FIG. 3 shows the two reactance elements +X and -X as elements of positive and negative capacitance C2 and -C2, respectively. The output signal V(t) is here taken off the negative-capacitance element -C2 but its magnitude will be the same as in the case where it is derived from the positive-capacitance element C2 in the manner illustrated in FIG. 2.
In FIG. 4 I have shown the physical realization of negative-capacitance element -C2 as an impedance-inverting network NIC having input terminals 1a, 1b in series with the first capacitor C2 and output terminals 2a, 2b connected across a second capacitor C3 ; output voltage V(t) is developed across these latter terminals.
Network NIC has a transmission ratio -K so chosen that C2 =C3 /K; capacitor C3 will then be traversed by a current equal to KEC1 ω cos ωt, thus developing an output voltage V(t)=(KEC1 /C3)cos ωt. With K=1, therefore, C3 should be equal to C2. With C2 =C1 there will again exist substantial identity between the signal amplitude and the biasing voltage E.
As more fully illustrated in FIG. 5, network NIC comprises an operational amplifier A with three series resistors R1, R2 and R3 inserted between its terminal 1a and 2a which are respectively connected to the noninverting and the inverting input thereof. The middle resistor R2 is a potentiometer having a tap connected to the amplifier output; terminals 1b and 2b are directly interconnected and tied to a reference input of the amplifier. A shifting of that tap enables an adjustment of the conversion ratio -K of the network, as is well known per se.

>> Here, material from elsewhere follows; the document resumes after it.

["La", 0.6049, 0.8527, 0.8788], ["La", 0.0129, 0.7312, 0.6533], ["O", 0.487, 0.0834, 0.9153], ["La", 0.9885, 0.1383, 0.9296], ["O", 0.6349, 0.3115, 0.7204], ["O", 0.7895, 0.8075, 0.8815], ["O", 0.249, 0.3391, 0.7266], ["Zr", 0.6843, 0.1548, 0.703], ["O", 0.7104, 0.5343, 0.911], ["O", 0.1056, 0.0386, 0.7982], ["La", 0.4093, 0.0402, 0.8683], ["O", 0.3323, 0.6685, 0.964], ["O", 0.7811, 0.575, 0.6795], ["O", 0.0267, 0.478, 0.7595], ["O", 0.6618, 0.3065, 0.9591], ["La", 0.5917, 0.8935, 0.6533], ["O", 0.6914, 0.3214, 0.6185], ["O", 0.6335, 0.0595, 0.8569], ["La", 0.2476, 0.2658, 0.8673], ["O", 0.2979, 0.6964, 0.7299], ["O", 0.1384, 0.5671, 0.9183], ["O", 0.0719, 0.2742, 0.6152]]}, "definitions": "The barrier for holes is the channel's valence edge less the insulator's, and that for electrons is the insulator's conduction edge less the channel's. By our own rule, the glass's valence edge passes over one filled level for every 20 anions, which in oxides usually puts it 0.2 to 0.7 eV under the highest, and with nitrogen can put it further. Its conduction edge passes over up to as many empty levels that are spread over fewer than ten atoms.", "run_times": ["r²SCAN and HSE06 on the channel's crystal (4 atoms): 11 s on 16 vCPUs (Intel Xeon).", "melt, quench and vibrations of the glass with PET-MAD, 6 runs (92 atoms): 1,346 to 2,226 s each on 4 vCPUs (AMD EPYC).", "r²SCAN relaxation of the glass in the DFT code, 6 runs (92 atoms): 296 to 988 s each on 16 vCPUs (AMD EPYC, Intel Xeon).", "levels of the glass in the DFT code, once with HSE06 and twice with dielectric-dependent PBE0, 6 runs (92 atoms): 270 to 587 s each on 16 vCPUs (AMD EPYC, Intel Xeon).", "melt and quench of the insulator on the channel with PET-MAD, 10 runs (274 atoms): 1,052 to 1,967 s each on 16 vCPUs (AMD EPYC).", "r²SCAN relaxation of the stack in the DFT code, 10 runs (364 atoms): 692 to 1,546 s each on 16 vCPUs (AMD EPYC, Intel Xeon)."]}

0.2237], ["As", 0.3858, 0.125, 0.2237], ["As", 0.1142, 0.875, 0.2237], ["As", 0.3858, 0.625, 0.2237], ["As", 0.6142, 0.375, 0.2237], ["As", 0.8858, 0.125, 0.2237], ["As", 0.6142, 0.875, 0.2237], ["As", 0.8858, 0.625, 0.2237], ["Al", 0.0, 0.25, 0.179], ["In", 0.25, 0.0, 0.179], ["Al", 0.0, 0.75, 0.179], ["In", 0.25, 0.5, 0.179], ["Al", 0.5, 0.25, 0.179], ["In", 0.75, 0.0, 0.179], ["Al", 0.5, 0.75, 0.179], ["In", 0.75, 0.5, 0.179], ["As", 0.1142, 0.125, 0.1342], ["As", 0.3858, 0.375, 0.1342], ["As", 0.1142, 0.625, 0.1342], ["As", 0.3858, 0.875, 0.1342], ["As", 0.6142, 0.125, 0.1342], ["As", 0.8858, 0.375, 0.1342], ["As", 0.6142, 0.625, 0.1342], ["As", 0.8858, 0.875, 0.1342], ["Al", 0.0043, 0.9975, 0.0913], ["In", 0.2472, 0.2551, 0.086], ["Al", 0.0029, 0.4982, 0.0883], ["In", 0.2616, 0.7402, 0.091], ["Al", 0.5017, 0.9989, 0.091], ["In", 0.7464, 0.2549, 0.0905], ["Al", 0.4982, 0.5031, 0.0886], ["In", 0.754, 0.7444, 0.0877], ["As", 0.1185, 0.3908, 0.0382], ["As", 0.3941, 0.1234, 0.046], ["As", 0.1293, 0.8741, 0.0504], ["As", 0.3957, 0.6302, 0.0408], ["As", 0.6175, 0.385, 0.0433], ["As", 0.8921, 0.129, 0.0514], ["As", 0.6195, 0.8795, 0.0453], ["As", 0.888, 0.6162, 0.0415], ["Al", 0.9869, 0.2554, 0.0021], ["In", 0.2829, 0.9696, 0.0054], ["Al", 0.017, 0.7518, 0.0059], ["In", 0.2303, 0.5539, 0.9925], ["Al", 0.5204, 0.2399, 0.0026], ["In", 0.7384, 0.031, 0.0079], ["Al", 0.5057, 0.7733, 0.9964], ["In", 0.7845, 0.4599, 0.9952], ["O", 0.0415, 0.2423, 0.729], ["O", 0.723, 0.7192, 0.5114], ["O", 0.3134, 0.6616, 0.4955], ["O", 0.4107, 0.5148, 0.6365], ["La", 0.0985, 0.8469, 0.7492], ["Si", 0.2376, 0.8891, 0.8471], ["O", 0.5498, 0.059, 0.8326],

An electroacoustic transducer according to my invention, as described with reference to FIGS. 2-5, responds with high fidelity to frequencies ranging from a few Hz to several tens of KHz and is therefore eminently suitable for use in telephone receivers. This fidelity is enhanced if the condenser C(t) has the structure shown in FIG. 6, comprising a metallic housing 10 which acts as a stationary plate and supports a mobile plate in the form of a membrane 11 of plastic material, preferably nylon, coated on one or both sides with a metallic layer 12. The housing may have apertures 13 facilitating the equalization of air pressure on opposite sides of the membrane.
As will be apparent from the foregoing, the use of a positive and a negative capacitance as the reactances of elements +X and -X of FIG. 2 makes the output voltage V(t) independent of frequency; if inductances were used instead, the signal amplitude would vary with the square of the frequency. These considerations apply, of course, only when voltage V(t) is fed to a load of virtually infinite impedance, such as the input of an operational amplifier.